> [THE TASK] Using the text on soil fertility management, explain why it is best not to fight the pH of very acidic soil. Write one to three sentences.

> [TEXT SECTION]

★ ★ ★ ★ ★

First, do a soil test before you buy or open new land. Determine what the pH is, as well as the soil texture and fertility availability for macro and micro nutrients.

2. Amend & Adjust

Then, you can easily amend for nutrient availability, and adjust the pH slightly to bring it into an ideal range. 

A great way to do this is with composted manure, cover crops, composts and micro-nutrient blends.

3. Work with Your Soil  

It is best not to fight your pH. If you have very acidic soil, then use that land to grow crops that are suitable to that pH. Otherwise you will amend it forever and never really win the battle. 

Grow what your land wants to grow, not what you decide it should grow.  If you have your heart set on growing certain crops, then find land with suitable soil.

It’s way easier than trying to force random land and soil to be what it is not.


Read more: What is healthy soil? Knowing the answer is key to growing well.


Other Factors in the First Stage of Soil Fertility Management

The first stage of soil fertility management occurs when we open new ground for the first time. This stage offers a few opportunities that I recommend growers take advantage of! 

Use Manure (but Plan Ahead)

First, I advice you apply a less expensive and much more fertile manure. But know that you’ll be working with ground that won’t grow any vegetables for at least 365 days. This meets the wait time needed for regulations between spreading manure and growing food. 

Also, if you bring in weed seeds (which is likely) on fresh manure (or even one- to two-year-old manure), then you will also have ample time to cultivate or cover crop the area.

★ ★ ★ ★ ★

> [RAW DATA]
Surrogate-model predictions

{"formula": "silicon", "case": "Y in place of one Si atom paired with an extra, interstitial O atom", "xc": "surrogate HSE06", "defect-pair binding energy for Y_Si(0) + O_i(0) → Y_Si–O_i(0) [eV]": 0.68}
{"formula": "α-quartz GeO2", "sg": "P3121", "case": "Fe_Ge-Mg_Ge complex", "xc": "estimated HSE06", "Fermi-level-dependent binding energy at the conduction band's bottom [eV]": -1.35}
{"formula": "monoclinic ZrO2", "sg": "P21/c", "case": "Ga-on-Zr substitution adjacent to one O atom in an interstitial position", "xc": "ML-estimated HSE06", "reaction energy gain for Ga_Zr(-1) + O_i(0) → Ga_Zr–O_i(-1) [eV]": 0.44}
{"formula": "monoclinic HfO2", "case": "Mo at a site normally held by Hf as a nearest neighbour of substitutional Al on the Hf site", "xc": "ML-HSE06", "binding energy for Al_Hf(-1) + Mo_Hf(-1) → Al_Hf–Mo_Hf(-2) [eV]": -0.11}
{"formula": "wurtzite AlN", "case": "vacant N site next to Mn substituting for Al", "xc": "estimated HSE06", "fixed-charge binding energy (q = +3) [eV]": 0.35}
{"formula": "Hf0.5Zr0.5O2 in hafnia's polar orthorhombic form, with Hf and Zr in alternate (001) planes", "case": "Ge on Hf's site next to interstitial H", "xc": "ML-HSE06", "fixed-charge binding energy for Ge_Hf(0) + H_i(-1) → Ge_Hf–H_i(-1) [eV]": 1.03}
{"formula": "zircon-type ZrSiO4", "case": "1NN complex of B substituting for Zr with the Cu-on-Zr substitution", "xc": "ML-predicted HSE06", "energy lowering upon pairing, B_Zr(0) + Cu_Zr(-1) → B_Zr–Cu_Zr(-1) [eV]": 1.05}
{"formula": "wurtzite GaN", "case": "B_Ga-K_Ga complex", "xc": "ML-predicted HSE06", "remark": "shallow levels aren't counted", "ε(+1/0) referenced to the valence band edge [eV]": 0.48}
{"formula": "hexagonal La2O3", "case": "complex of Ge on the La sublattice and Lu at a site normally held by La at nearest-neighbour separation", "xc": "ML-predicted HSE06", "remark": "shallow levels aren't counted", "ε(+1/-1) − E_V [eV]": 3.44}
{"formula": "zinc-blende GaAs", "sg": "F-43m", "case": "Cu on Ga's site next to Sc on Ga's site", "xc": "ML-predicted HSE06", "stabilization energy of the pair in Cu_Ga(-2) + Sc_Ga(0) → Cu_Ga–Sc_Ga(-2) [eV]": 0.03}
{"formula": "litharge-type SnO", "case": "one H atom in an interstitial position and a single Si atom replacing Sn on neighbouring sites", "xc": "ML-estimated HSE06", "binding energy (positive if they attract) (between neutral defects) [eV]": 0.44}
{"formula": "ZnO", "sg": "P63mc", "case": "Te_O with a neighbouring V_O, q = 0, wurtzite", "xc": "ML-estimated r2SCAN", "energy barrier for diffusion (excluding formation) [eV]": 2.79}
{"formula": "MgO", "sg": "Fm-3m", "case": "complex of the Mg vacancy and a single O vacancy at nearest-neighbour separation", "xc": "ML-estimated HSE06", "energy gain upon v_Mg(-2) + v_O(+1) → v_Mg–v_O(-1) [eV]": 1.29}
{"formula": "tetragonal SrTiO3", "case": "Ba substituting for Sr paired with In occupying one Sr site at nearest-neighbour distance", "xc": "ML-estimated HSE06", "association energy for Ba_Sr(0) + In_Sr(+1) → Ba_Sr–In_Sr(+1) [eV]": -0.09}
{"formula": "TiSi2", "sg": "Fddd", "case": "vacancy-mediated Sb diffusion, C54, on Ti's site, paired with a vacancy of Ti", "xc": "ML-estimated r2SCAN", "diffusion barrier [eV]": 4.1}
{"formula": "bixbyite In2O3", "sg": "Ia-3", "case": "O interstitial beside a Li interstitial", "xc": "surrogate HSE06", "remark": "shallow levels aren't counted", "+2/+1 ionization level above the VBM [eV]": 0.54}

★ ★ ★ ★ ★

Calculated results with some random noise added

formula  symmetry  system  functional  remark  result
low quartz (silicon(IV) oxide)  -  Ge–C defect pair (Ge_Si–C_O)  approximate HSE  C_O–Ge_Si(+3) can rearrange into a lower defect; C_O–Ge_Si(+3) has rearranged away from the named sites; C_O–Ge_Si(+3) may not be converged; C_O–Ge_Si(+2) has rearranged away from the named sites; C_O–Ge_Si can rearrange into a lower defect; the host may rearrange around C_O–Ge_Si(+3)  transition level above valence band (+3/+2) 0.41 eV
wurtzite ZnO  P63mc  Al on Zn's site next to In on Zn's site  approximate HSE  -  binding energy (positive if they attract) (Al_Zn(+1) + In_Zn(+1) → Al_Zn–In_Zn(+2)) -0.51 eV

★ ★ ★ ★ ★

> [TASK ANSWER] If you do not use very acidic land for crops that are suitable to its pH, you will amend it forever and never really win the battle. Growing what the land wants to grow is way easier than trying to force random land and soil to be what it is not.